Best Practices

Let's discuss best practices regarding error handling in Flint next.

Naming

Let's start with naming and with how Flint names it's errors internally. All Errors inside Flint start with Err... followed by the actual are of error, like ErrNetwork, ErrSystem, ErrAssert, ErrEnv, ErrFS and so on. Then, unlike enums where the values are prefered to be written in SCREAMING_SNAKE_CASE, the error values are written in PascalCase, just like errors. Also, error values may not start with the Error prefix, as this is handled by the Err prefix on the error set type. So you would end up writing ErrName.ValueName instead of Something.ErrorName. This recommendation exists to prevent collisions with other definitions, as there exist quite a few of definitions in Flint: data, enum, variant, func, entity and error. So, having clear naming for all of them keeps your code visually pleasing and easy to follow.

Throwing Errors and Signatures

With great power comes great responsibility. With the power of extending error sets also come unique challenges not found in other languages. Here is an example of a 4-deep error set extension chain:

error ErrBase:
	Critical, Abortion;

error ErrParsing(ErrBase):
	UnexpectedToken, MissingToken, DuplicateDefinition;

error ErrStatement(ErrParsing):
	MissingSemicolon, EmptyScope, TypeMismatch;

error ErrExpression(ErrStatement):
	MissingOperator, UnknownType;


def parse_expression() {ErrExpression}:
	// Do some work and possibly throw an ErrExpression
	// This means it could be *any* from the above errors
	// because they all end up in the 'ErrExpression' set

def parse_statement() {ErrStatement}:
	parse_expression() catch err:
		ErrExpression(e):
			// Handle all expression-specific errors
			switch e:
				MissingOperator: // handle case
				UnknownType:     // handle case
				else:
					// The rest are all errors from base error sets
					// This means that we simply "recast" the error
					// and return it as a statement error
					ErrStatement es = e;
					throw es;
		// Just rethrow any other errors
		anyerror(e): throw e;

def parse_file() {ErrParsing}:
	parse_expression() catch err:
		ErrStatement(e):
			// Handle all statement-specific errors
			switch e:
				MissingSemicolon: // handle case
				EmptyScope:       // handle case
				TypeMismatch:     // handle case
				else:
					// The rest are all errors from base error sets
					// This means that we simply "recast" the error
					// and return it as a parsing error
					ErrParsing ep = e;
					throw ep;
		// Just rethrow any other errors
		anyerror(e): throw e;

def main():
	parse_file() catch err:
		// Now we can handle the parsing and check for all potential
		// general parsing errors.

This is what I would consider a true "separation of concerns". Through the error set extension system we not only are able to specialize our errors but also keep the actual handling of those errors to higher levels while only focusing on the lower levels for the specialized sets. This is still a quite simple example. Just imagine having a dozen error set types where the most special error would have a hundred possible values it could be. Imagine writing a 100-branch switch in the specialized function, a 80 branch switch in the one above etc. That would be insane... this is why I would consider it best practice to keep only handling the "added" special errors in the error set at the deepest level, and just re-throwing the error as the more general value if it is not any of the specialized ones, because in that case it is guaranteed to be a value from the base sets instead.
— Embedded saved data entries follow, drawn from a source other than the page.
Computed values

Sr(HSeO3)2 (P-1, #2), electrons as charge carriers; r2SCAN with spin–orbit coupling (remark: The electrons are so heavy that they may hop rather than move in bands, which the calculation assumes); highest power factor over relaxation time (300 K): 10 ×10¹⁰ W/(m K² s); highest power factor over relaxation time (600 K): 14 ×10¹⁰ W/(m K² s); highest power factor over relaxation time (900 K): 16 ×10¹⁰ W/(m K² s)
Mg6CdZnO8 (P4/mmm), holes; HSE06 with spin–orbit coupling; highest power factor over relaxation time (300 K): 6.9 ×10¹⁰ W/(m K² s); highest power factor over relaxation time (600 K): 13 ×10¹⁰ W/(m K² s); highest power factor over relaxation time (900 K): 20 ×10¹⁰ W/(m K² s)
CuGaI4 (I-4, #82), electrons as charge carriers; r2SCAN with spin–orbit coupling; highest power factor over relaxation time (300 K): 10 ×10¹⁰ W/(m K² s); highest power factor over relaxation time (600 K): 24 ×10¹⁰ W/(m K² s); highest power factor over relaxation time (900 K): 30 ×10¹⁰ W/(m K² s)
K2B2S7 (C2/c, #15), electrons as charge carriers; r2SCAN with spin–orbit coupling; highest power factor over relaxation time (300 K): 20 ×10¹⁰ W/(m K² s); highest power factor over relaxation time (600 K): 32 ×10¹⁰ W/(m K² s); highest power factor over relaxation time (900 K): 37 ×10¹⁰ W/(m K² s)
AgInP2Se6 (P-31c, #163), p-type carriers; HSE06 with spin–orbit coupling; highest power factor over relaxation time (300 K): 15 ×10¹⁰ W/(m K² s); highest power factor over relaxation time (600 K): 25 ×10¹⁰ W/(m K² s); highest power factor over relaxation time (900 K): 29 ×10¹⁰ W/(m K² s)
MgSeO4 (Cmcm, #63), p-type carriers; r2SCAN with spin–orbit coupling; highest power factor over relaxation time (300 K): 16 ×10¹⁰ W/(m K² s); highest power factor over relaxation time (600 K): 37 ×10¹⁰ W/(m K² s); highest power factor over relaxation time (900 K): 47 ×10¹⁰ W/(m K² s)
CaMo2O7 (P2_1, #4), p-type carriers; r2SCAN with spin–orbit coupling (remark: The holes are so heavy that they may hop rather than move in bands, which the calculation assumes); highest power factor over relaxation time (300 K): 1.3 ×10¹⁰ W/(m K² s); highest power factor over relaxation time (600 K): 1.4 ×10¹⁰ W/(m K² s); highest power factor over relaxation time (900 K): 1.6 ×10¹⁰ W/(m K² s)
BaGe2P2 (P4_2mc, #105), electrons as charge carriers; HSE06 with spin–orbit coupling; highest power factor over relaxation time (300 K): 13 ×10¹⁰ W/(m K² s); highest power factor over relaxation time (600 K): 30 ×10¹⁰ W/(m K² s); highest power factor over relaxation time (900 K): 42 ×10¹⁰ W/(m K² s)
Hf2TiPt4Sb4 (I-42m, #121), p-type carriers; r2SCAN with spin–orbit coupling (remark: The undoped crystal's own electrons and holes change the coefficient by 10 μV/K or more up to 10¹⁸ per cm³ at 900 K, and the second set's often at heavier doping and lower temperature too. Those values hang on the gap, and on giving electrons and holes the same relaxation time. HSE06 gives these bands a gap of 1.19 eV); highest power factor over relaxation time (300 K): 14 ×10¹⁰ W/(m K² s); highest power factor over relaxation time (600 K): 33 ×10¹⁰ W/(m K² s); highest power factor over relaxation time (900 K): 47 ×10¹⁰ W/(m K² s)
La2TiO5 (Pnma, #62), electrons as charge carriers; HSE06 with spin–orbit coupling; highest power factor over relaxation time (300 K): 9.4 ×10¹⁰ W/(m K² s); highest power factor over relaxation time (600 K): 16 ×10¹⁰ W/(m K² s); highest power factor over relaxation time (900 K): 22 ×10¹⁰ W/(m K² s)
Cd(C4H3N2Cl)2(SCN)2 (P-1, #2), electrons as charge carriers; r2SCAN with spin–orbit coupling; highest power factor over relaxation time (300 K): 6.0 ×10¹⁰ W/(m K² s); highest power factor over relaxation time (600 K): 10 ×10¹⁰ W/(m K² s); highest power factor over relaxation time (900 K): 12 ×10¹⁰ W/(m K² s)
ZrSe2S (P2_1/m, #11), electrons as charge carriers; r2SCAN with spin–orbit coupling (remark: The undoped crystal's own electrons and holes change the coefficient by 10 μV/K or more up to 10¹⁹ per cm³ at 900 K, and the second set's often at heavier doping and lower temperature too. Those values hang on the gap, and on giving electrons and holes the same relaxation time. r2SCAN usually makes a gap too narrow. HSE06 gives these bands a gap of 1.25 eV); highest power factor over relaxation time (with a coefficient of at least 100 microvolt per K, 600 K): 71 ×10¹⁰ W/(m K² s)
Be2PN3 (Cmc2_1, #36), p-type carriers; HSE06 with spin–orbit coupling; highest power factor over relaxation time (300 K): 10 ×10¹⁰ W/(m K² s); highest power factor over relaxation time (600 K): 37 ×10¹⁰ W/(m K² s); highest power factor over relaxation time (900 K): 62 ×10¹⁰ W/(m K² s)
YScW2N6 (C2/c, #15), p-type carriers; r2SCAN with spin–orbit coupling; highest power factor over relaxation time (300 K): 8.0 ×10¹⁰ W/(m K² s); highest power factor over relaxation time (600 K): 20 ×10¹⁰ W/(m K² s); highest power factor over relaxation time (900 K): 28 ×10¹⁰ W/(m K² s)
HfZrO4 (P21), holes; HSE06 with spin–orbit coupling; highest power factor over relaxation time (300 K): 14 ×10¹⁰ W/(m K² s); highest power factor over relaxation time (600 K): 34 ×10¹⁰ W/(m K² s); highest power factor over relaxation time (900 K): 46 ×10¹⁰ W/(m K² s)
GaSnO(BO3) (Pnma, #62), p-type carriers; HSE06 with spin–orbit coupling; highest power factor over relaxation time (300 K): 6.5 ×10¹⁰ W/(m K² s); highest power factor over relaxation time (600 K): 17 ×10¹⁰ W/(m K² s); highest power factor over relaxation time (900 K): 27 ×10¹⁰ W/(m K² s)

There does not exist a way to make this all safe, though. Because if you would now add a new error to the error set ErrExpression for example you would not get a compiler error that you have not checked for that value in the switch, and the branch where you try to cast the error value to the base set type would be executed. As "workaroun" (or actual solution, we will see), casting a specialized error to it's base error while that specialized value holds an actual value greater than it's base type's capacity will crash the program loud and clear. We know at compile-time how big the set ErrStatement is, for example. It's exactly 8 values big currently. So, if we would try to cast a value with a value_id >= 8 to that type it would just crash. It will be just a simple condition under the hood, but this condition prevents errors bubbling up to the main level (which would crash the program annyway most of times).